A Minimum Pension Guarantee Application for the Individual Pension System in Turkey: A Gendered Approach

This thesis aims to shed light on the relationship between financialisation and pension reform in Turkey. In the last two decades, more than thirty countries have replaced their pay-as-you-go pension schemes with fully-funded schemes. Although the increasing significance of financial conduits within pension provision has been evident within this reform trend, the corresponding literature has failed to address adequately the key role that financialisation has played. Therefore, it is argued here that the recent pension reform in Turkey, not least the Individual Pension System, cannot be understood without considering financialisation of the Turkish economy. Financialisation refers to both the extensive and intensive growth of finance, i.e. integration of financial activities into ever more aspects of economic production and social reproduction processes as well as the deepening of financial activities in line with the proliferation of more sophisticated financial operations/instruments. The expansion of finance within pension provision highlights the ability of finance as money capital to capitalise different forms of monetary streams. Thus, finance transforms the financial and non-financial sectors and is integrated into the everyday lives of households while financialisation of pension income is one of the overlooked financialisation practices.
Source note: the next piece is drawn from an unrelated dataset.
DFT results

r2SCAN run on PtPd₂Sr₆ in Pnnm, No. 58 finished: Sr 4d projected DOS at the Fermi level (states/eV per Sr atom) = 0.38, Pd 4d projected DOS at the Fermi level (states/eV per Pd atom) = 0.030, Pt 5d projected DOS at the Fermi level (states/eV per Pt atom) = 0.034
r2SCAN+rVV10 run on AuSe₄S₂Cl₂ in P1̄, No. 2 finished: Cl quadrupolar coupling magnitude = 35.7 MHz, highest-frequency Cl NQR line = 17.9 MHz
r2SCAN run on VO(AsO₄) (vanadyl arsenate) in Cc, No. 9 finished: effective hole mass along a direction 6° from the a axis = 2.6 m_e, effective mass of holes in the b direction = 3.9 m_e, hole effective mass at 6° from the normal to the ab plane = 4.1 m_e
r2SCAN+rVV10 run on CeHCl₂ in P6₃/mmc, No. 194 finished: ΔE to next VB (same spin) = 0.00 eV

The private pension scheme in Turkey mostly serves the middle- and high-income earners revealing the generally adverse impact of financialisation on those in unfavourable labour market positions – women, informally employed and unemployed being the most vulnerable. The intensification of finance, on the other hand, is evident in the supply and demand side impacts of pension funds on capital markets. Accordingly, pension funds transfer massive flows to capital markets, thus pushing up asset prices. Moreover, pension funds, as they mature, demand more innovative investment instruments to meet their liabilities. In the Turkish capital markets’ context, these impacts of pension funds are observable despite their recent origins.